C. Institutionalization
Usually a Friche can be seen as a good example of a bottom-up policy, which will finally face an implementation realized by the local council. As a follow-up, it does not belong anymore to the citizens but the Friche has been only implementing by the local authority. Consequently, the bottom-up initiative disappeared.

We can finally describe the process against the Urban Commons as based on a process will focus only on a community scale, without interaction with the other inhabitants, as a collective point shared only at a really small scale. It could be then described not as a Common, but as an enclosure by a small community, trying to protect its own property against the other uses.

D. Enclosures, seen as “Common-alization”
A friche as a communalism process on a local scale. The follow-up can thus be a partial point of view and can lead to a dogmatic vision of the society. The Common principle in then reduced to a small community that is not able to share the city as a Common but as its common.

Scheme 1. Assembly of the Commons at the crossroad

Thus, we can represent the four scenarios by the scheme above. Scenario A (Occupy the Friche) and scenario B (The Friche, Incubator of collective actions) can be two paths to develop commons.
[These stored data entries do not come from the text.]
Relaxed structures from a DFT study of an adlayer of N(CH3)2 on Al/Ir-terminated IrAl(110)

They can include metastable forms and reference structures, such as a clean host or a free molecule. Learned potentials proposed many of the starting structures, and made any amorphous part.

A slab (Al32C16H48Ir32N8), relaxed in rev-vdW-DF2 with the first 32 atoms held:
136
Lattice="10.4141 0 0 -3.4714 9.8185 0 0 0 25" pbc="T T F"
Ir 0.868 1.227 6
Al 3.471 1.227 6
Ir 6.075 1.227 6
Al 8.678 1.227 6
Al 0 3.682 6
Ir 2.603 3.682 6
Al 5.207 3.682 6
Ir 7.81 3.682 6
Ir -0.868 6.136 6
Al 1.736 6.136 6
Ir 4.339 6.136 6
Al 6.943 6.136 6
Al -1.736 8.591 6
Ir 0.868 8.591 6
Al 3.471 8.591 6
Ir 6.075 8.591 6
Al 0 0 8.126
Ir 2.603 0 8.126
Al 5.207 0 8.126
Ir 7.81 0 8.126
Ir -0.868 2.455 8.126
Al 1.736 2.455 8.126
Ir 4.339 2.455 8.126
Al 6.943 2.455 8.126
Al -1.736 4.909 8.126
Ir 0.868 4.909 8.126
Al 3.471 4.909 8.126
Ir 6.075 4.909 8.126
Ir -2.603 7.364 8.126
Al 0 7.364 8.126
Ir 2.603 7.364 8.126
Al 5.207 7.364 8.126
Ir 0.866 1.229 10.088
Ir 2.618 3.674 10.079
Ir 4.341 6.136 10.101
Ir 6.078 8.588 10.088
Al 3.473 1.234 10.197
Al 5.196 3.698 10.247
Al 6.936 6.161 10.211
Al -1.762 8.604 10.238
Al 0.026 3.712 10.35
Al 3.471 8.593 10.341
Ir 6.096 1.244 10.419
Al 8.702 1.263 10.357
Ir 7.828 3.713 10.409
Al 1.748 6.143 10.358
Ir -0.856 6.151 10.39
Ir 0.876 8.597 10.386
Ir 2.179 0.349 12.22
Ir -0.141 2.084 12.33
Ir 3.869 2.701 12.263
Ir 1.613 4.5 12.33
Ir 5.674 5.252 12.257
Ir 7.374 7.637 12.294
Ir 4.94 9.431 12.275
Ir 3.276 6.963 12.355
Al 4.802 0.151 12.553
Al 6.378 2.668 12.641
Al -0.512 7.498 12.581
Al 8.189 5.137 12.658
H 8.036 0.86 13.441
H -0.625 3.343 13.409
H 1.322 5.743 13.448
Al -3.365 9.755 13.689
Al 3.742 4.754 13.781
Al 5.351 7.341 13.841
N 0.657 8.52 13.827
N 5.969 1.016 13.9
Al 1.926 2.386 13.947
N 7.713 3.492 13.854
N -0.817 5.874 13.906
H 2.363 7.183 14.002
C 7.251 0.423 14.203
C 9.007 2.945 14.197
C 0.476 5.276 14.182
H 3.774 9.161 14.338
H 8.999 1.904 14.485
H 0.445 4.232 14.472
C 1.723 7.907 14.596
H 2.864 0.192 14.694
H -1.292 8.409 14.669
C -0.353 8.95 14.812
H 4.314 1.721 14.939
H 5.951 3.778 14.969
H 7.667 0.852 15.119
H -1.015 3.466 15.08
C 7.02 3.632 15.142
H 0.916 5.748 15.06
H 7.968 6.384 15.138
H 2.391 8.625 15.062
C 5.237 1.174 15.162
C -1.401 6.081 15.244
H 1.309 7.314 15.41
N -0.014 0.075 15.557
H 4.979 0.221 15.632
H 7.398 4.464 15.733
N 3.643 4.825 15.654
N 5.205 7.5 15.735
H 7.178 2.735 15.754
H -1.353 5.158 15.841
H 6.075 5.616 15.833
H -0.856 6.836 15.829
H -2.777 7.95 15.767
H -0.003 8.769 15.841
H 5.812 1.72 15.914
N 1.807 2.5 15.888
H 3.161 6.835 15.921
H -0.379 2.058 16.17
H 4.219 2.885 16.229
H 0.547 4.211 16.284
C -2.823 8.87 16.337
H 3.971 9.171 16.277
H 3.033 0.817 16.416
C 9.765 1.044 16.431
H 1.859 5.742 16.447
C 2.95 5.873 16.371
H 8.662 0.995 16.463
C 5.843 6.446 16.493
C 4.262 3.902 16.587
C 4.585 8.384 16.713
H -1.805 9.126 16.657
C 1.162 3.463 16.782
H 5.315 4.126 16.834
C 2.384 1.568 16.855
H 6.774 6.754 17.009
H 5.192 6.074 17.296
H 7.049 8.654 17.267
H 1.604 1.057 17.44
H 1.895 3.994 17.406
H 3.29 5.924 17.416
H 3.933 7.818 17.404
H 5.319 8.871 17.37
H 10.08 0.889 17.475
H 0.508 2.95 17.514
H 2.986 2.103 17.611
H 3.741 3.922 17.555

A slab (Al32C16H48Ir32N8), relaxed in rev-vdW-DF2 with the first 32 atoms held:
136
Lattice="10.4141 0 0 -3.4714 9.8185 0 0 0 25" pbc="T T F"
Ir 0.868 1.227 6
Al 3.471 1.227 6
Ir 6.075 1.227 6
Al 8.678 1.227 6
Al 0 3.682 6
Ir 2.603 3.682 6
Al 5.207 3.682 6
Ir 7.81 3.682 6
Ir -0.868 6.136 6
Al 1.736 6.136 6
Ir 4.339 6.136 6
Al 6.943 6.136 6
Al -1.736 8.591 6
Ir 0.868 8.591 6
Al 3.471 8.591 6
Ir 6.075 8.591 6
Al 0 0 8.126
Ir 2.603 0 8.126
Al 5.207 0 8.126
Ir 7.81 0 8.126
Ir -0.868 2.455 8.126
Al 1.736 2.455 8.126
Ir 4.339 2.455 8.126
Al 6.943 2.455 8.126
Al -1.736 4.909 8.126
Ir 0.868 4.909 8.126
Al 3.471 4.909 8.126
Ir 6.075 4.909 8.126
Ir -2.603 7.364 8.126
Al 0 7.364 8.126
Ir 2.603 7.364 8.126
Al 5.207 7.364 8.126
Ir 6.078 1.23 10.086
Ir 7.811 3.683 10.085
Ir -0.865 6.139 10.086
Ir 0.868 8.592 10.085
Al 3.49 1.208 10.219
Al 5.231 3.66 10.244
Al 6.961 6.118 10.219
Al -1.711 8.569 10.244
Al 8.675 1.194 10.325
Al -0.002 3.653 10.312
Al 1.732 6.104 10.325
Al 3.469 8.562 10.313
Ir 0.863 1.196 10.43
Ir 2.598 3.65 10.417
Ir 4.334 6.105 10.43
Ir 6.069 8.559 10.417
Ir 7.168 0.344 12.278
Ir 4.783 2.119 12.279
Ir 8.931 2.809 12.265
Ir 6.558 4.625 12.285
Ir 0.226 5.253 12.278
Ir -2.16 7.028 12.279
Ir 1.988 7.719 12.265
Ir -0.385 9.534 12.285
Al 2.276 2.271 12.645
Al 4.051 4.711 12.649
Al 5.748 7.179 12.644
Al -2.891 9.62 12.649
H 9.342 1.551 13.401
H 0.645 3.997 13.426
H 2.399 6.46 13.401
H 4.117 8.905 13.425
Al 6.828 2.508 13.703
Al -0.114 7.417 13.703
Al 5.111 0.021 13.819
Al 8.583 4.93 13.819
N 0.999 1.484 13.932
N 2.73 3.925 13.896
N 4.47 6.393 13.932
N 6.202 8.834 13.895
C -0.333 1.969 14.216
C 1.41 4.423 14.209
C 3.139 6.878 14.216
C 4.881 9.331 14.208
H 8.292 0.564 14.46
H -0.412 3.013 14.505
H 1.35 5.473 14.461
H 3.06 7.922 14.504
H 4.529 3.781 14.959
H -2.414 8.692 14.959
H 2.759 1.288 15.054
H 9.667 1.432 15.072
H 1.011 3.921 15.098
H 6.231 6.196 15.052
H 2.725 6.342 15.072
H 4.482 8.83 15.097
C 1.692 1.438 15.229
C 3.461 3.861 15.171
C 5.164 6.346 15.228
C 6.933 8.77 15.17
N 7.076 2.484 15.562
H 6.303 4.403 15.607
N 0.133 7.393 15.562
H -0.641 9.313 15.606
H 4.589 1.866 15.701
N -1.569 4.852 15.707
H -2.353 6.775 15.7
N 1.902 9.762 15.708
H 1.54 2.374 15.778
H 3.179 3.029 15.809
H 3.265 4.761 15.764
H 5.013 7.283 15.777
H 6.652 7.938 15.808
H 6.735 9.67 15.764
H 1.334 0.656 15.898
H 4.807 5.564 15.897
H 7.459 0.523 16.207
H 0.516 5.433 16.208
C 6.416 3.553 16.273
C -0.527 8.463 16.273
C 4.76 1.053 16.403
H -0.414 3.159 16.354
C 8.232 5.962 16.402
H 3.057 8.069 16.354
C 7.693 1.543 16.479
C 0.75 6.453 16.479
H 8.791 1.618 16.557
H 1.848 6.527 16.556
H 5.42 3.294 16.677
C -1.029 3.976 16.738
H -1.523 8.204 16.677
C 2.442 8.885 16.738
H 3.798 0.809 16.897
H 7.269 5.719 16.896
H 6.983 3.888 17.147
H 0.04 8.797 17.146
H 5.406 1.426 17.211
H -1.537 6.335 17.211
H 8.616 3.52 17.375
H 1.673 8.429 17.376
H 7.326 1.702 17.507
H -0.402 4.543 17.45
H 0.383 6.612 17.507
H 3.069 9.453 17.45

A slab (Al32C16H48Ir32N8), relaxed in rev-vdW-DF2 with the first 32 atoms held:
136
Lattice="10.4141 0 0 -3.4714 9.8185 0 0 0 25" pbc="T T F"
Ir 0.868 1.227 6
Al 3.471 1.227 6
Ir 6.075 1.227 6
Al 8.678 1.227 6
Al 0 3.682 6
Ir 2.603 3.682 6
Al 5.207 3.682 6
Ir 7.81 3.682 6
Ir -0.868 6.136 6
Al 1.736 6.136 6
Ir 4.339 6.136 6
Al 6.943 6.136 6
Al -1.736 8.591 6
Ir 0.868 8.591 6
Al 3.471 8.591 6
Ir 6.075 8.591 6
Al 0 0 8.126
Ir 2.603 0 8.126
Al 5.207 0 8.126
Ir 7.81 0 8.126
Ir -0.868 2.455 8.126
Al 1.736 2.455 8.126
Ir 4.339 2.455 8.126
Al 6.943 2.455 8.126
Al -1.736 4.909 8.126
Ir 0.868 4.909 8.126
Al 3.471 4.909 8.126
Ir 6.075 4.909 8.126
Ir -2.603 7.364 8.126
Al 0 7.364 8.126
Ir 2.603 7.364 8.126
Al 5.207 7.364 8.126
Ir 6.061 1.234 10.091
Ir 7.808 3.685 10.098
Ir -0.882 6.143 10.091
Ir 0.865 8.594 10.097
Al 3.487 1.217 10.239
Al 5.209 3.67 10.195
Al 6.958 6.127 10.239
Al -1.734 8.579 10.195
Ir 0.848 1.21 10.354
Al 8.655 1.223 10.369
Al -0.03 3.664 10.402
Ir 2.581 3.674 10.402
Al 1.712 6.131 10.369
Ir 4.319 6.119 10.354
Al 3.441 8.573 10.401
Ir 6.052 8.584 10.401
Ir 6.467 4.586 12.228
Ir -0.475 9.496 12.228
Ir 7.09 0.431 12.343
Ir 4.8 2.217 12.275
Ir 0.145 5.341 12.345
Ir -2.143 7.127 12.275
Ir 8.771 2.863 12.385
Ir 1.828 7.77 12.383
Al 2.295 2.312 12.583
Al 3.928 4.742 12.572
Al 5.767 7.222 12.584
Al -3.014 9.652 12.571
H 0.598 4.062 13.429
H 4.069 8.97 13.426
H 9.288 1.583 13.473
H 2.346 6.491 13.471
Al 4.972 0.131 13.752
N 0.986 1.451 13.76
Al 8.441 5.042 13.754
N 4.457 6.36 13.76
N 2.682 3.98 13.921
N 6.153 8.889 13.92
Al 6.707 2.571 13.975
Al -0.237 7.482 13.976
C -0.293 1.964 14.209
C 1.362 4.464 14.234
C 3.178 6.873 14.207
C 4.833 9.374 14.232
H 8.236 0.597 14.533
H -0.325 3.007 14.48
H 1.293 5.507 14.534
H 3.145 7.916 14.478
H 2.818 1.668 14.81
H 6.289 6.577 14.81
C 1.856 1.163 14.918
C 5.326 6.074 14.918
H 2.107 0.101 14.96
H 5.577 5.012 14.961
H 9.787 1.436 15.11
H 4.328 3.388 15.067
H 0.981 3.904 15.097
H 2.843 6.344 15.108
H -2.616 8.295 15.066
H 4.452 8.812 15.094
C 3.345 3.844 15.224
C 6.816 8.753 15.223
N 8.508 4.908 15.618
N 1.571 9.813 15.616
H 3.478 4.81 15.731
H 6.951 9.719 15.728
H 1.398 1.497 15.865
N 6.797 2.405 15.899
H 2.757 3.228 15.92
H 4.868 6.409 15.865
N -0.151 7.318 15.901
H 6.227 8.139 15.919
H 4.458 1.956 16.055
H 8.929 2.899 16.064
H 7.925 6.869 16.063
H 1.986 7.805 16.066
H 8.035 0.677 16.271
H 1.088 5.591 16.271
C -1.214 3.895 16.393
H -0.115 3.97 16.383
H 5.638 4.138 16.398
C 2.259 8.8 16.394
H 3.359 8.873 16.385
H -1.311 9.05 16.401
C 4.38 0.961 16.472
C 7.846 5.872 16.477
H 3.319 0.754 16.668
H 6.785 5.665 16.672
C 7.445 1.436 16.782
C 0.497 6.349 16.782
C 6.212 3.337 16.856
C -0.734 8.251 16.859
H 6.717 0.918 17.423
H -0.232 5.828 17.421
H 4.85 0.99 17.465
H 8.127 1.943 17.494
H 6.982 3.797 17.497
H 8.925 3.964 17.457
H 8.318 5.898 17.47
H 1.177 6.855 17.497
H 0.036 8.711 17.497
H 1.982 8.872 17.457
H 5.534 2.819 17.561
H -1.41 7.732 17.564

A slab (Al32C16H48Ir32N8), relaxed in rev-vdW-DF2 with the first 32 atoms held:
136
Lattice="10.4141 0 0 -3.4714 9.8185 0 0 0 25" pbc="T T F"
Ir 0.868 1.227 6
Al 3.471 1.227 6
Ir 6.075 1.227 6
Al 8.678 1.227 6
Al 0 3.682 6
Ir 2.603 3.682 6
Al 5.207 3.682 6
Ir 7.81 3.682 6
Ir -0.868 6.136 6
Al 1.736 6.136 6
Ir 4.339 6.136 6
Al 6.943 6.136 6
Al -1.736 8.591 6
Ir 0.868 8.591 6
Al 3.471 8.591 6
Ir 6.075 8.591 6
Al 0 0 8.126
Ir 2.603 0 8.126
Al 5.207 0 8.126
Ir 7.81 0 8.126
Ir -0.868 2.455 8.126
Al 1.736 2.455 8.126
Ir 4.339 2.455 8.126
Al 6.943 2.455 8.126
Al -1.736 4.909 8.126
Ir 0.868 4.909 8.126
Al 3.471 4.909 8.126
Ir 6.075 4.909 8.126
Ir -2.603 7.364 8.126
Al 0 7.364 8.126
Ir 2.603 7.364 8.126
Al 5.207 7.364 8.126
Ir 6.073 1.228 10.088
Ir 7.81 3.688 10.095
Ir -0.88 6.142 10.088
Ir 0.868 8.59 10.089
Al 3.499 1.209 10.238
Al 5.222 3.665 10.213
Al -1.73 8.574 10.202
Al 8.671 1.22 10.333
Al 1.717 6.112 10.34
Al 6.958 6.121 10.251
Ir 0.856 1.206 10.355
Al -0.012 3.666 10.363
Ir 2.593 3.663 10.401
Ir 4.323 6.105 10.406
Al 3.449 8.553 10.354
Ir 6.056 8.572 10.434
Ir -0.449 9.479 12.239
Ir 7.186 0.364 12.282
Ir 4.809 2.191 12.286
Ir 8.857 2.833 12.326
Ir 6.499 4.575 12.271
Ir 0.174 5.318 12.319
Ir -2.119 7.106 12.286
Ir 1.887 7.724 12.328
Al 2.304 2.312 12.572
Al 5.795 7.187 12.65
Al -3.004 9.647 12.568
Al 4.002 4.732 12.655
H 0.616 4.033 13.395
H 2.366 6.455 13.426
H 4.13 8.946 13.433
H 9.305 1.582 13.484
Al 5.061 0.072 13.686
N 1.002 1.45 13.752
Al 8.486 5.013 13.763
Al 6.809 2.474 13.854
N 2.692 3.98 13.94
N 4.462 6.394 13.865
N 6.204 8.874 13.943
Al -0.185 7.468 13.953
C -0.271 1.963 14.212
C 1.359 4.455 14.211
C 3.142 6.882 14.202
C 4.879 9.359 14.245
H 8.273 0.581 14.544
H -0.312 3.006 14.483
H 1.277 5.497 14.51
H 3.087 7.931 14.465
H 2.847 1.69 14.76
H 2.185 0.106 14.888
C 1.902 1.161 14.884
H 6.269 6.24 14.932
H -2.51 8.358 15.035
H 9.809 1.436 15.113
H 0.964 3.901 15.07
C 5.196 6.277 15.135
H 2.765 6.365 15.092
H 4.475 8.805 15.098
H 4.345 3.585 15.177
C 6.914 8.784 15.225
C 3.295 3.865 15.277
N 1.725 9.789 15.547
N 8.651 4.934 15.631
H 4.517 1.923 15.698
N 7.008 2.316 15.747
H 4.929 5.394 15.706
H -3.376 9.762 15.705
H 1.46 1.459 15.85
H 6.183 4.222 15.806
H 3.225 4.814 15.827
H 4.975 7.133 15.786
H 2.773 3.136 15.912
N -0.039 7.348 15.879
H 7.978 6.884 15.975
H 6.391 8.165 15.959
H 9.043 2.931 16.122
H 2.098 7.819 16.171
C 4.53 1.015 16.291
H 1.168 5.606 16.274
H -1.163 9.112 16.331
H 8.184 0.622 16.372
C -1.1 3.928 16.445
C 2.367 8.834 16.429
C 6.393 3.399 16.483
H 0.001 3.992 16.464
C 7.991 5.919 16.464
H 3.467 8.889 16.453
H 3.496 0.784 16.586
C 7.564 1.43 16.764
H 6.955 5.671 16.753
C 0.592 6.382 16.777
C -0.618 8.307 16.814
H 5.457 3.117 17.005
H 5.049 1.242 17.232
H 7.057 3.771 17.277
H 6.792 0.973 17.398
H -0.139 5.879 17.426
H -1.897 6.044 17.419
H 8.195 1.999 17.473
H -1.404 4.022 17.5
H 1.278 6.884 17.487
H -1.324 7.821 17.513
H 0.15 8.759 17.46
H 2.055 8.996 17.473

It depends of context and opportunities to act collectively.
Scenario A supposes that local actors are already organized in local groups, holding specific requests and activities under construction, eventually in commons. These groups doe not need the consultation process to exist and to influence the urban development plan.
In Scenario B, inhabitants are meeting and starting to organize themselves through the consultation process. Progressively, they begin to act according several ways, inside and outside the consultation process. They get together before and after the formal sessions of this process. They develop argumentations within the consultation devices, but also outside the consultation devices through their own means.
These two scenarios can be reinforcing themselves and can be seen as two centripetal forces, converging towards commons and a possible Assembly of the commons.
Two other scenarios (C & D) represent two opposite forces, centrifugal ones.
Under the scenario C, even if the consultation process is initiated, finally local authorities lead the urban plan and decide on the allocations of space and urban amenities by delegation of powers to specific intermediaries and by selling the spaces to private or public investors.
The scenario D (called “Enclosures”) is a very paradoxical one. Some commons are developing, for instance under scenarios A or B, but the commons progressively created enclosures themselves on the very specific people directly concerned. Each group holding its common is isolated from others, possibly regarded as possible competitors. The federative process toward the Assembly of the commons, under these conditions, would be impossible.
Thinking and acting in the social, political and strategic fabric of commons toward the Assembly of commons local actors have to face these scenarios.